As the capital of the Xinjiang Uygur Autonomous Region, Urumqi is fast-growing Central Aisan hub, as well as a popular tourist city. Covering an area of 14,200 square kilometers, Urumqi now has seven districts, one county and two national development zones under its jurisdiction. Located in the geographical center of the mainland of Asia, the city borders the Turpan Basin to the east and Tianshan Mountains to the north.
During the Tang Dynasty (A.D. 618-907), the central government built a city wall at Urumqi and gradually the city became a vital point on the northern route of the Silk Road. The city was destroyed during the Ming Dynasty (1368-1644) and rebuilt in 1763 during the reign of Emperor Qianlong of the Qing Dynasty. Several hundred years later, the once picturesque pastureland has become a metropolis with streets lined with modern high buildings and bustling commercial establishments. Today, Urumqi is the political, economic, cultural and transportation center of Xinjiang Uygur Autonomous Region.

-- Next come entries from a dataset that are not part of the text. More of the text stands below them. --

Computed values

r²SCAN+rVV10 gives CaO (100) (Fm-3m) on top of La2O2Se (0001) (P-3m1) a work of separation W_sep of 1.05 J/m², a shortest nearest-neighbor distance across the interface of 2.33 Å and an interface dipole barrier of -0.729 eV.
r²SCAN+rVV10 with HSE06 band edges gives Fm-3m KF(100) on P43212 SiO2(101), fit 2 a valence-band offset (KF minus SiO2) of 1.33 eV and a conduction-band offset (KF minus SiO2) of 2.14 eV.
r²SCAN+rVV10 predicts that TiGe2 (111) (Fddd) on top of CaO (100) (Fm-3m) has a shortest nearest-neighbor distance across the interface of 2.03 Å and an interface dipole barrier of 1.78 eV.
r²SCAN+rVV10 with HSE06 band edges predicts that Bi2O2Se (101) (I4/mmm)/Ag2ZnSiS4 (010) (Pc) has a valence-band offset (Bi2O2Se minus Ag2ZnSiS4) of 0.309 eV and a conduction-band offset (Bi2O2Se minus Ag2ZnSiS4) of -1.72 eV.
r²SCAN+rVV10 gives TiSe2 (0001) (P-3m1) on top of MnIr (110) (P4/mmm) a work of separation W_sep of 1.74 J/m², a shortest nearest-neighbor distance across the interface of 2.42 Å and a CPD of 0.775 eV.
r²SCAN+rVV10 gives MnPd (001) (P4/mmm) on top of Li (100) (Im-3m) a work of separation W_sep of 2.52 J/m², a shortest nearest-neighbor distance across the interface of 2.53 Å and a CPD of 1.60 eV.
HSE06+SOC predicts that Zn0.5Cd0.5Te/MgSe0.625Te0.375 on GaSb(110) has a conduction-band offset (MgSe0.625Te0.375 minus Zn0.5Cd0.5Te) of 0.160 eV, a valence-band offset (Zn0.5Cd0.5Te minus MgSe0.625Te0.375) of 1.14 eV, a calculated bandgap of Zn0.5Cd0.5Te of 1.54 eV and a calculated bandgap of MgSe0.625Te0.375 of 2.84 eV.
r²SCAN+rVV10 with HSE06 band edges predicts that SiO2 (001) (P41212)/AlN (10-10) (P63mc) has a valence-band offset (SiO2 minus AlN) of -1.61 eV and a conduction-band offset (SiO2 minus AlN) of 0.306 eV.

| formula | space group | functional | remark | energy relative to the P4/ncc phase [meV atom⁻¹] |
|---|---|---|---|---|
| WO₃ | P-42₁m, tetragonal | DFT (PBE) | doubtful: it includes the strain energy of another functional's geometry | -6.32 |
| WSe3 | P4/nmm | DFT (PBEsol) | - | 283.1 |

Computed values

When Rh substituting for Nb in rhombohedral LN [R3c, #161] (1/8 substitution) is calculated with PET-OMat-S (machine-learned potential), the substitution energy is 7.91 eV. We ran DFT (r2SCAN) on the (100) surface of In4GeS3 [Pmmn] (8.3 Å film) and found that its ⟨d_NN⟩ is 2.607 Å, its film thickness (nucleus to nucleus) is 6.032 Å and its shortest nearest-neighbor distance is 2.524 Å. We ran DFT-PBEsol on Bi substituting for Sr in AsISr2 [R-3m, #166] (1/14 substitution) (remark: doubtful: the moment doesn't fit the electron count, so bands are partly filled on this k-mesh) and found that its net spin magnetic moment per cell is 0.836 μ_B and its largest local spin magnetic moment μ_spin is 0.102 μ_B. We ran SevenNet-l3i5 (machine-learned potential) on AuIn8Ni3 [Ibam, #72] and found that its cell volume per atom is 19.9 Å³/atom. When the (100) Au3Cu7 surface [C2/m, #12] (19.9 Å slab) is calculated with r2SCAN+SOC, the E_vac − E_F is 4.64 eV. When neutral interstitial H in C3Cr2La2 [C2/m, #12] (periodic cell with 28 atoms) is calculated with DFT (r2SCAN), the electronic density of states near the Fermi level (within about 0.4 eV) is 0.638 states/eV per atom. We ran PET-OMat-S (machine-learned potential) on the (110) GePtRh surface [F-43m, #216] (6.1 Å slab) and found that its γ_surf is 1.48 J m-2. When the (0001) hexagonal H3HoO3 surface (3.5 Å slab) is calculated with DFT-PBEsol, the IP is 3.70 eV. We ran r2SCAN+rVV10 on Sn substituting for Se (site 4 of 4) in 6R-TaSe2 [R3m] (6.25% Sn) (remark: doubtful: the cells may differ in a second way, such as a distortion that only some of them made, so their differences needn't come from the stated change) and found that its electronic density of states near the Fermi level (within about 0.4 eV) is 0.508 states/eV per atom. We ran DFT (r2SCAN) on the (110) AgIn2Sc3 surface [P4/mmm, #123] (7.1 Å slab) and found that its E_vac − E_F is 3.88 eV. When a neutral vacancy on the Co sublattice in Co3Fe4Mn [R-3m, #166] (periodic cell with 32 atoms) is calculated with r2SCAN-L, the electronic density of states near the Fermi level (within about 0.4 eV) is 0.660 states/eV per atom, the spin polarization near the Fermi level is 4.04 %, the net spin magnetic moment per cell is 71.01 μ_B and the largest local spin magnetic moment μ_spin is 3.173 μ_B. We ran hybrid DFT (HSE06) on a neutral Mo vacancy in MoNi7 [Fm-3m] (32-atom cell) and found that its electronic density of states near the Fermi level (within about 0.4 eV) is 0.404 states/eV per atom, its spin polarization near the Fermi level is 2.09 %, its net spin magnetic moment per cell is 15.21 μ_B and its largest local spin magnetic moment μ_spin is 1.252 μ_B.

High-rise apartments and tower blocks form a modern skyline that will soon dash any thoughts of spotting wandering camels and ancient caravanserais.
Urumqi has over two million residents, among which are many minorities, such as Uighur and Kazak. The Uighur is one of the largest ethnic groups in China. Various ethnic groups get together, communicating with each other and furthering their development, making Urumqi a fascinating place for multi-ethnic cultures.
The most famous attractions in Urumqi include the Heavenly Lake, the Southern Pastures, the Red Hill, the Southern Mosque, the Tartar Mosque, and the Xinjiang Regional Museum and so on. Besides, shopping in the International Grand Bazaar is a pleasant experience.